As I’ve noted several times before, one of my favorite promotions of Shakespeare, and indeed of all rich and substantive art, comes from the panhandling man interviewed in Al Pacino’s documentary Looking for Richard, who says:
Intelligence is hooked with language. And when we speak with no feeling we get nothing out of our society. We should speak like Shakespeare. We should introduce Shakespeare into the academics. Know why? Because then the kids would have feelings. We have no feelings. That’s why it’s easy for us to get a gun and shoot each other. We don’t feel for each other. But if we were taught to feel, we wouldn’t be so violent as a people. . . . [Shakespeare] did more than help us, he instructed us.

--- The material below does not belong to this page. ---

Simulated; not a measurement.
{"formula": "SrZn2O3", "space_group": "Immm", "property": "point defect", "of": {"defect": "N on O's site", "site": ["O", "4j", 0.5, 0, 0.1986]}, "method": {"name": "r²SCAN supercell at one k-point, searched from several starting structures in PBEsol, corrected for its size, and set against HSE06's band edges", "program": "VASP 6.6.1, with our DFT code for the band edges and the permittivity, and pydefect 0.10.1 for the correction", "known_error": "Twenty-four acceptors' levels were 0.26 eV from measured ones on average, and mostly too deep; formation energies were 0.5 eV off for Schottky and Frenkel pairs, nearly all in halides, and a like calculation of neutral oxygen vacancies was 0.8 eV off."}, "notes": ["N₂ and O₂ are taken as no richer than at 1000 K and 1 bar, and all else is at 0 K.", "The remaining notes are on the crystal's structure and ground state.", "The gap of an oxide of Zn, Cd, In or tetravalent Sn in r²SCAN is often half the real one."], "caution": "Some of these results are doubtful; see the notes after them.", "values": {"host_band_gap_eV": 2.98, "stable_charges": [3, 1, 0, -1], "transition_levels": [{"charges": "+3/+1", "above_valence_band_eV": 0.29, "below_conduction_band_eV": 2.69}, {"charges": "+1/0", "above_valence_band_eV": 0.65, "below_conduction_band_eV": 2.33}, {"charges": "0/-1", "above_valence_band_eV": 1.26, "below_conduction_band_eV": 1.72}], "formation_energy_with_fermi_level_at_valence_band_top_eV": {"+3": 1.18, "+2": 1.94, "+1": 1.76, "0": 2.41, "-1": 3.68}, "formation_energy_with_fermi_level_in_mid_gap_eV": 2.19, "growth_for_these_energies": {"favours_the_defect": "most", "chemical_potentials_from_elements_at_0_K_eV": {"N": -1.03, "O": -3.25}, "in_equilibrium_with": ["the phases into which the crystal would decompose, in its place", "N₂ gas at 1000 K and 1 bar", "solid ZnO from the Materials Project", "solid SrZnO₂ from the Materials Project", "solid Sr₄Zn₅₁ from the Materials Project"]}, "unpaired_electrons": {"+3": 2, "+1": 2, "0": 1, "-1": 0}, "capture_of_a_carrier": {"charge_before": 0, "captures": "electron", "zero_phonon_line_eV": 1.72, "relaxation_energy_eV": 0.81, "mean_phonon_energy_meV": 51, "huang_rhys_factor": 16.0, "classical_barrier_to_nonradiative_capture_eV": 0.25, "emission_peak_if_radiative_eV": 0.91, "emission_width_at_300_K_eV": 0.55}}, "structure": {"cell": {"a": 3.322, "b": 4.261, "c": 10.433}, "sites": [["Sr", "2a", 0, 0, 0], ["Zn", "4i", 0, 0, 0.3119], ["O", "2c", 0.5, 0.5, 0], ["O", "4j", 0.5, 0, 0.1986]], "relaxed_in": "r²SCAN", "starting_structure": "a calculated one from the Open Quantum Materials Database"}, "ground_state": {"method": "r²SCAN", "program": "our DFT code", "energy_above_hull_meV_per_atom": 33, "magnetic_order": "none"}, "notes_on_the_results": {"notes": ["Charges from +3 to −1 were calculated, in a supercell of 54 atoms whose images lie 9.6 Å apart. There, at one mean-value k-point, away from Γ, VASP relaxed 19 defect structures with PBEsol, and then, with r²SCAN, the best at each charge that the defect held. A relaxation stops, often at its first step in the second functional, once it is predicted to gain under 4 meV more in the first or 8 meV in the second, and that gain is counted. One that runs out of steps may have up to 50 meV left. The size correction (after Kumagai and Oba) uses a static permittivity of 13 to 31 by axis. Of two sites it is on the one that is lowest at a charge of −1, by 0.59 eV in PBEsol. Its other charges were started only there, and on another site its levels may differ.", "Aligned by the mean electrostatic potential, HSE06's valence-band top lies 0.88 eV below r²SCAN's, and its conduction-band bottom 0.24 eV above r²SCAN's, whose gap is 1.87 eV with the supercell's settings. Unless it is said below, a deep level stays put while those edges move, so its depth changes by that edge's shift.", "The level (+3/+1) takes more than one electron at once (negative U), and there the charge +2 lies 0.47 eV higher.", "At a charge of −1, it has 4 Zn at 1.97 to 2.05 Å and 2 Sr at 2.63 Å, where O had 4 Zn at 2.04 to 2.13 Å and 2 Sr at 2.66 Å. At a charge of 0, with one unpaired electron and 43% of the atoms' spin on one N, it has 4 Zn at 2.00 to 2.14 Å and 2 Sr at 2.70 Å, where O had 4 Zn at 2.04 to 2.13 Å and 2 Sr at 2.66 Å. At a charge of +1, with two unpaired electrons and 38% of the atoms' spin on one N, it has 4 Zn at 2.00 to 2.17 Å and 2 Sr at 2.73 to 2.77 Å, where O had 4 Zn at 2.04 to 2.13 Å and 2 Sr at 2.66 Å. At a charge of +3, with two unpaired electrons and 74% of the atoms' spin on one N and one O, it has 1 O at 1.30 Å, 2 Zn at 2.12 to 2.17 Å and 1 Sr at 2.71 Å, where O had 4 Zn at 2.04 to 2.13 Å and 2 Sr at 2.66 Å (of which 1 Sr is now 2.88 Å away and 2 Zn are now 2.41 to 2.75 Å away), and one O atom has moved 1.8 Å towards the defect's site.", "These energies put the crystal 33 meV per atom above its competing phases of other formulas, so it is taken as level with them, which narrows the chemical potentials' range or fixes them.", "At a charge of 0 the defect can capture an electron from the conduction-band bottom, which frees 1.72 eV. The atoms then move, by 1.7 amu^½ Å in mass-weighted distance, and give 0.81 eV to phonons, so the emission peaks at 0.91 eV. Of that relaxation, 0.40 eV is the correction for the cell's size, mostly for the ions' polarisation beyond it. The motion and its forces are only those within the cell. By the forces that set off that motion, the phonons' mean energy is 51 meV, and so the Huang–Rhys factor is 16. That makes the band 0.48 eV wide at half its height in the cold, and 0.55 eV at 300 K. The two states' parabolas cross 0.25 eV up, which is the classical barrier to capture without light. Any error in HSE06's gap passes into these energies. Stiff modes rule the phonons' mean energy, so the Huang–Rhys factor is a lower bound. In our tests in GaN, this method's emission peaks were 0.15 to 0.9 eV too low.", "That near the valence-band top, and at so high a charge, (+3/+1) may not lie in the gap at all, given the error of the correction for the cell's size.", "The level (+3/+1) lies inside r²SCAN's own valence band, and would leave the gap if it moved with that edge to HSE06's. The level (+1/0) lies inside r²SCAN's own valence band, and would leave the gap if it moved with that edge to HSE06's. Each charge's spin was chosen at a k-point that splits degenerate levels, and in PBEsol unless another came close there, so a higher one may be the true one. Only the nearest neighbours are listed, so longer bonds may be left out. HSE06 often makes so wide a gap too narrow, by a few tenths of an eV or, in the widest, by over 2 eV, so levels may lie further from one edge or both than is given, and one just inside the true gap may be missed. The edges' error also passes into the formation energies of charged states, and of those with a shallow or localised carrier."]}, "run_times": {"this_property": ["Our DFT code, r²SCAN single point (6 atoms, 144 k-points): 5 s on 4 vCPUs (AMD EPYC).", "Our DFT code, HSE06 single point with band energies (6 atoms, 144 k-points, bands at 1 k-point): 15 s on 16 vCPUs (AMD EPYC).", "Our DFT code, r²SCAN single point with band energies (6 atoms, 243 k-points, bands at 4 k-points): 7 s on 4 vCPUs (AMD EPYC).", "Our DFT code, r²SCAN DFPT Γ-point phonons, permittivity and Born charges with their ground state (6 atoms, 200 k-points, further k-points of its own for the field's response): 13 s on 16 vCPUs (AMD EPYC).", "pydefect, finite-size charge corrections, 30 runs: 2 to 3 s each on 4 vCPUs, summing to 78 s.", "Its runs, timed or not, include those on the perfect crystal, and any on an element, but not those behind its hull of competing phases."]}}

I’ve always felt this to be true. I sense that I become a better person through deep exposure to things like Shakespeare. I believe that people who experience a quality production of Shakespeare (or any rich play), or who delve into meaningful works of literature, genuinely become better people for it. That’s why, even with no evidence beyond the anecdotal, I always felt that as small as the effect was, when I was doing great Shakespeare, I was helping make the world a little better.
But it never occurred to me that you could prove it.

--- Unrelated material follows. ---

0.8145, 0.9385], ["O", 0.0247, 0.5025, 0.9633], ["Sc", 0.0895, 0.5544, 0.8018], ["N", 0.3283, 0.6481, 0.6497], ["N", 0.7914, 0.0566, 0.862], ["O", 0.4771, 0.4836, 0.6447], ["Sc", 0.8092, 0.4966, 0.6784], ["N", 0.1535, 0.8357, 0.6499], ["O", 0.2009, 0.9408, 0.9142], ["Al", 0.9867, 0.7695, 0.8541], ["O", 0.4691, 0.474, 0.8639], ["O", 0.8362, 0.3129, 0.6888], ["O", 0.1039, 0.2386, 0.8529], ["O", 0.8968, 0.3375, 0.8801], ["N", 0.0266, 0.0097, 0.959], ["Sc", 0.3244, 0.0038, 0.6788], ["N", 0.3954, 0.1933, 0.8962], ["Al", 0.9904, 0.0461, 0.7617], ["Sc", 0.4807, 0.3306, 0.6745], ["Sc", 0.5098, 0.559, 0.7267], ["O", 0.7578, 0.2776, 0.7512], ["O", 0.1308, 0.9493, 0.853], ["O", 0.0202, 0.9086, 0.7476], ["Sc", 0.3255, 0.0028, 0.8721], ["O", 0.3768, 0.4254, 0.696], ["Sc", 0.6819, 0.9184, 0.7328], ["N", 0.6678, 0.4531, 0.9104], ["O", 0.8748, 0.861, 0.6925], ["Sc", 0.1596, 0.667, 0.6754], ["O", 0.648, 0.8457, 0.9635], ["N", 0.9707, 0.6517, 0.8859], ["Sc", 0.654, 0.6207, 0.8825], ["N", 0.5658, 0.0358, 0.9134], ["O", 0.3965, 0.2135, 0.8345], ["N", 0.3254, 0.8175, 0.6998], ["O", 0.6238, 0.8338, 0.815], ["N", 0.9355, 0.9852, 0.8011], ["N", 0.6837, 0.3752, 0.8562], ["Al", 0.8192, 0.4578, 0.888], ["Sc", 0.2792, 0.4267, 0.8438], ["Al", 0.9625, 0.2038, 0.8788], ["O", 0.833, 0.6585, 0.6453], ["Al", 0.2149, 0.3757, 0.7698], ["O", 0.1768, 0.4996, 0.9077], ["Sc", 0.5183, 0.1192, 0.736], ["Al", 0.687, 0.5129, 0.948], ["Sc", 0.9531, 0.3141, 0.7276], ["Sc", 0.1474, 0.6123, 0.8785], ["Al", 0.6735, 0.1649, 0.6699]]}, "definitions": "The barrier for holes is the channel's valence edge less the insulator's, and that for electrons is the insulator's conduction edge less the channel's. By our own rule, the glass's valence edge passes over one filled level for every 20 anions, which in oxides usually puts it 0.2 to 0.7 eV under the highest, and with nitrogen can put it further. Its conduction edge passes over up to as many empty levels that are spread over fewer than ten atoms.", "run_times": ["r²SCAN and HSE06 on the channel's crystal (8 atoms): 8 s on 16 vCPUs (Intel Xeon).", "melt, quench and vibrations of the glass with PET-MAD, 6 runs (115 atoms): 2,372 to 2,706 s each on 4 vCPUs (AMD EPYC).", "r²SCAN relaxation of the glass in the DFT code, 6 runs (115 atoms): 135 to 546 s each on 16 vCPUs (AMD EPYC, Intel Xeon).", "levels of the glass in the DFT code, once with HSE06 and twice with dielectric-dependent PBE0, 6 runs (115 atoms): 209 to 285 s each on 16 vCPUs (AMD EPYC).", "melt and quench of the insulator on the channel with PET-MAD, 10 runs (289 atoms): 1,029 to 3,092 s each on 16 vCPUs (AMD EPYC, Intel Xeon).", "r²SCAN relaxation of the stack in the DFT code, 10 runs (385 atoms): 173 to 408 s each on 16 vCPUs (AMD EPYC, Intel Xeon)."]}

Well hold on to your butts. Here’s Pam Belluck in the New York Times:
A striking new study found that reading literary fiction – as opposed to popular fiction or serious nonfiction – leads people to perform better on tests that measure empathy, social perception and emotional intelligence.

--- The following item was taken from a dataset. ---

{"cell_A": [[-1.896, 9.853, 0.0], [-11.377, -6.568, 0.0], [0.0, 0.0, 29.14]], "symbols": ["Zr", "Se", "Se", "Zr", "Se", "Se", "Zr", "Se", "Se", "Zr", "Se", "Se", "Zr", "Se", "Se", "Zr", "Se", "Se", "Zr", "Se", "Se", "Zr", "Se", "Se", "Zr", "Se", "Se", "Zr", "Se", "Se", "Ta", "Ta", "Ta", "Ta", "Ta", "Ta", "Ta", "Ta", "Ta", "N", "N", "N", "N", "N", "N", "N", "N", "N", "Ta", "Ta", "Ta", "Ta", "Ta", "Ta", "Ta", "Ta", "Ta", "N", "N", "N", "N", "N", "N", "N", "N", "N", "Ta", "Ta", "Ta", "Ta", "Ta", "Ta", "Ta", "Ta", "Ta", "N", "N", "N", "N", "N", "N", "N", "N", "N", "Ta", "Ta", "Ta", "Ta", "Ta", "Ta", "Ta", "Ta", "Ta", "N", "N", "N", "N", "N", "N", "N", "N", "N", "Ta", "Ta", "Ta", "Ta", "Ta", "Ta", "Ta", "Ta", "Ta", "N", "N", "N", "N", "N", "N", "N", "N", "N", "Ta", "Ta", "Ta", "Ta", "Ta", "Ta", "Ta", "Ta", "Ta", "N", "N", "N", "N", "N", "N", "N", "N", "N", "Ta", "Ta", "Ta", "Ta", "Ta", "Ta", "Ta", "Ta", "Ta", "N", "N", "N", "N", "N", "N", "N", "N", "N"], "positions_A": [[-13.968, 0.609, 20.439], [-13.877, 2.796, 21.934], [-12.28, 1.621, 18.609], [-15.711, 3.837, 20.305], [-15.808, 6.084, 21.774], [-13.763, 4.816, 18.501], [-10.265, 0.519, 20.055], [-10.194, 2.552, 21.877], [-8.226, 1.775, 18.793], [-11.963, 3.759, 20.281], [-12.073, 6.023, 21.77], [-9.967, 4.891, 18.826], [-13.955, 7.025, 20.142], [-13.885, 9.196, 21.724], [-11.94, 8.005, 18.531], [-8.282, 3.902, 20.644], [-8.243, 6.116, 22.08], [-6.503, 5.05, 18.915], [-10.075, 7.057, 20.393], [-10.208, 9.347, 21.744], [-8.08, 8.206, 18.842], [-4.484, 3.96, 20.344], [-4.404, 5.988, 22.056], [-2.664, 5.046, 18.592], [-6.194, 7.24, 20.555], [-6.3, 9.48, 21.95], [-4.421, 8.21, 18.81], [-8.244, 10.454, 20.379], [-8.167, 12.596, 21.962], [-6.3, 11.577, 18.726], [-2.461, 6.952, 16.432], [-7.708, 5.023, 16.394], [-3.562, 4.069, 16.247], [-8.826, 2.226, 16.278], [-4.608, 1.135, 16.213], [0.165, -0.086, 16.353], [-9.713, -0.693, 16.221], [-5.525, -1.859, 16.321], [-10.783, -3.579, 16.303], [-6.738, 1.66, 16.217], [-11.928, -0.191, 16.239], [-7.687, -1.237, 16.251], [-1.517, 3.516, 16.263], [-8.778, -4.084, 16.212], [-5.765, 4.546, 16.215], [-2.517, 0.597, 16.21], [-11.092, 2.768, 16.225], [-5.399, 7.583, 16.215], [-3.015, -0.823, 14.847], [-8.27, -2.662, 14.85], [-5.698, 6.114, 14.836], [-10.983, 4.288, 14.843], [-6.522, 3.188, 14.82], [-2.132, 2.078, 14.898], [-11.773, 1.354, 14.81], [-7.399, 0.274, 14.847], [-1.281, 5.011, 14.809], [-8.805, 3.799, 14.899], [-2.689, 8.486, 14.954], [-9.62, 0.856, 14.829], [-3.513, 5.668, 14.937], [-10.524, -2.114, 14.856], [-8.002, 6.623, 14.912], [-4.372, 2.64, 14.849], [-11.368, -5.031, 14.904], [-5.262, -0.324, 14.875], [-4.424, 1.095, 13.376], [-9.692, -0.73, 13.376], [-5.267, -1.825, 13.376], [-10.534, -3.649, 13.376], [-8.006, 5.109, 13.376], [-3.582, 4.014, 13.376], [0.0, 0.0, 13.376], [-8.849, 2.19, 13.376], [-2.739, 6.933, 13.376], [-8.322, -4.196, 13.225], [-2.212, 0.547, 13.225], [-11.061, 2.737, 13.225], [-4.951, 7.481, 13.225], [-11.904, -0.182, 13.225], [-7.479, -1.277, 13.225], [-5.794, 4.561, 13.225], [-1.369, 3.467, 13.225], [-6.636, 1.642, 13.225], [-6.215, 3.102, 11.614], [-11.482, 1.277, 11.614], [-7.058, 0.182, 11.614], [-0.948, 4.926, 11.614], [-7.901, -2.737, 11.614], [-5.372, 6.021, 11.614], [-1.791, 2.007, 11.614], [-10.64, 4.196, 11.614], [-2.634, -0.912, 11.614], [-10.113, -2.19, 11.81], [-4.003, 2.554, 11.81], [-10.956, -5.109, 11.81], [-4.846, -0.365, 11.81], [-2.318, 8.393, 11.81], [-9.27, 0.73, 11.81], [-5.688, -3.284, 11.81], [-3.16, 5.474, 11.81], [-8.427, 3.649, 11.81], [-8.006, 5.109, 10.253], [0.0, 0.0, 10.253], [-8.849, 2.19, 10.253], [-2.739, 6.933, 10.253], [-9.692, -0.73, 10.253], [-5.267, -1.825, 10.253], [-3.582, 4.014, 10.253], [-10.534, -3.649, 10.253], [-4.424, 1.095, 10.253], [-11.904, -0.182, 10.009], [-5.794, 4.561, 10.009], [-1.369, 3.467, 10.009], [-6.636, 1.642, 10.009], [-2.212, 0.547, 10.009], [-11.061, 2.737, 10.009], [-7.479, -1.277, 10.009], [-4.951, 7.481, 10.009], [-8.322, -4.196, 10.009], [-7.901, -2.737, 8.391], [-1.791, 2.007, 8.391], [-10.64, 4.196, 8.391], [-2.634, -0.912, 8.391], [-11.482, 1.277, 8.391], [-7.058, 0.182, 8.391], [-5.372, 6.021, 8.391], [-0.948, 4.926, 8.391], [-6.215, 3.102, 8.391], [-2.318, 8.393, 8.661], [-5.688, -3.284, 8.661], [-3.16, 5.474, 8.661], [-8.427, 3.649, 8.661], [-4.003, 2.554, 8.661], [-10.956, -5.109, 8.661], [-9.27, 0.73, 8.661], [-4.846, -0.365, 8.661], [-10.113, -2.19, 8.661], [-9.692, -0.73, 7.199], [-3.582, 4.014, 7.199], [-10.534, -3.649, 7.199], [-4.424, 1.095, 7.199], [-13.273, 3.284, 7.199], [-8.849, 2.19, 7.199], [-5.267, -1.825, 7.199], [-2.739, 6.933, 7.199], [-8.006, 5.109, 7.199], [-2.212, 0.547, 7.001], [-7.479, -1.277, 7.001], [-4.951, 7.481, 7.001], [-8.322, -4.196, 7.001], [-5.794, 4.561, 7.001], [-1.369, 3.467, 7.001], [-11.061, 2.737, 7.001], [-6.636, 1.642, 7.001], [-11.904, -0.182, 7.001]]}}], "notes_on_the_results": {"notes": ["in the slab's own method the sheet's conduction edge lies at +0.10 eV from the Fermi level, so with 0.1 eV of smearing electrons enter that band and hold the Fermi level there; the electron barrier uses HSE06's edge with its spin–orbit shift, which lies at +0.18 eV from that one", "the sheet is chemically bound, by over 1 J/m², so mixed states may lie in its gap, and the barriers only say where the free sheet's edges would lie"]}, "run_times": ["starting structure from the learned potential PET-MAD, 2 runs (138 to 156 atoms): 84 to 176 s each on 16 vCPUs (AMD EPYC, Intel Xeon).", "r²SCAN+rVV10 relaxation in our DFT code, 2 runs (138 to 156 atoms): 1,256 to 1,364 s each on 60 vCPUs (AMD EPYC).", "r²SCAN+rVV10 single point in our DFT code, 2 runs (138 to 156 atoms): 171 to 273 s each on 60 vCPUs (AMD EPYC).", "r²SCAN+rVV10 single points on the whole and its two parts in our DFT code, 2 runs (138 to 156 atoms): 162 to 264 s each on 60 vCPUs (AMD EPYC)."]}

The authors of the study, published by the journal Science, say that literary fiction often leaves more to the imagination, encouraging readers to make inferences about characters and be sensitive to emotional nuance and complexity. They theorize that reading literary fiction helps improve real-life skills like empathy and understanding the beliefs and intentions of others.
Holy crap, right?
One of the reasons I left theatre to go into politics was to have a bigger impact, to do more to make the world better than galumphing around in dopey costumes and speaking in iambic pentameter could.
Now? Well, maybe it’s time to pull those tights back on.